Capital costs will grow $15,000, of which $27,000 will be for the purchase of a tractor and attachments. This is the first of a three annual payments. Holldber explained that this will produce significant savings during its life. Last year, the rental cost of similar equipment was nearly $16,000 for the installation of mainline pipe along Highway 243.

To rent this specialized equipment costs between $5,000 and $6,500 per month. The projects need about three months or more to start and complete, he told the Board in April. Elimination of these rental payments is the principal reason that the budgeted funds for the mainline replacement were lowered.

“The current tractor is about 20 years old,” Holldber told the Board. “Now if it goes down, pipeline installation comes to a halt.”

The cost for salaries and benefits is projected to increase $23,000 (5 percent) to a total of $470,000 next year. Nearly half will be for part-time crews helping with major District projects.

The proposed budget has $3,000 for conservation and rebates of water saving appliances. Marge Muir, Pine Cove resident and real estate broker, recommended that the District increase the funding for this program.

“The District is very well run, but $3,000 is too small compared to other amounts,” she argued.

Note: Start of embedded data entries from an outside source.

Estimates from a network trained on simulations for known or invented materials

We ran ML-HSE06 hybrid DFT on Ga4TaO8 in C2/m and found that its electronic contribution to the dielectric constant is 4.06.
When Sr2NpO2N2 in I4/mmm is calculated with ML-HSE06 hybrid DFT, the electronic contribution to the dielectric constant is 5.94.
We ran ML-r2SCANh on monoclinic HgPbO2 in C2/m, #12 and found that its electronic contribution to the dielectric constant is 5.26.
When Ta2O5 in Imma is calculated with ML-r2SCAN meta-GGA, the ε∞ (r2SCAN) is 4.65.
We ran ML-PBEsol+U, on the structure from r2SCAN+U on monoclinic FeTi6NbO16 in C2/m, #12 and found that its electronic contribution to the dielectric constant is 7.87.
We ran ML-r2SCAN meta-GGA on tetragonal Sr3CaMn2O5S2 in I-4m2, #119 and found that its electronic contribution to the dielectric constant is 4.74.
When Li8MgCdO6 in Imm2 is calculated with ML-HSE06 hybrid DFT, the electronic contribution to the dielectric constant is 3.01.
We ran ML-r2SCAN meta-GGA on monoclinic Ag2P2S6 in C2/m, #12 and found that its ε∞ (r2SCAN) is 6.03.
We ran ML-HSE06 hybrid DFT on triclinic ordered Cs0.25Rb0.75I in P-1, #2 and found that its electronic contribution to the dielectric constant is 2.74.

In response, Holldber said that the full amount has not been used in the past several years. “We’re the only district on the Hill that gives rebates. I wish more people would take advantage of it. If we spend it, I’ll be back for more,” he replied.

Muir urged the District to do more to advertise the rebate program’s availability, including a notice on the bills.

The Board unanimously approved the purchase of the new tractor. Some of the special purpose equipment for the machinery include a hammer to break rocks, a grinder, a bucket, a blade to back fill and plow snow, and a forklift. The company has promised to train the PCWD staff on how to attach and use this specialized equipment.

Holldber related that some of the equipment such as the hammer, while not new, is virtually unused, thus saving money, as Director Lou Padula had recommended during the April discussion.

In other business, Holldber announced a review of the District’s Ordinance 4, which was originally adopted in 1957. The ordinance sets out the District’s basic operating guidelines and rules and regulations, said President Michael Esnard.

Examples of the topics contained in the Ordinance are distribution mains, service connections, and regular and temporary water service.

“It was very well done, but needs to be updated,” Holldber said explaining why he was undertaking the project. While the review may take a few months, he believes the result would be a fairer application of the rules to today’s customers.

“People get a lot of bang for their buck now, but I want that buck to be the same for everyone,” he said.

In water business, Holldber reported production of nearly 2.6 million gallons in April, which was 400,000 gallons more than last year. For the first four months of 2014, total production of 8.6 million gallons is four percent less than the total for the same period in 2013.

“Well no. 10 dropped another two feet,” he said. “It doesn’t surprise me. If nothing is going into the ground, [well levels] aren’t going up. Without moisture or snow pack, they’ll continue to drop.”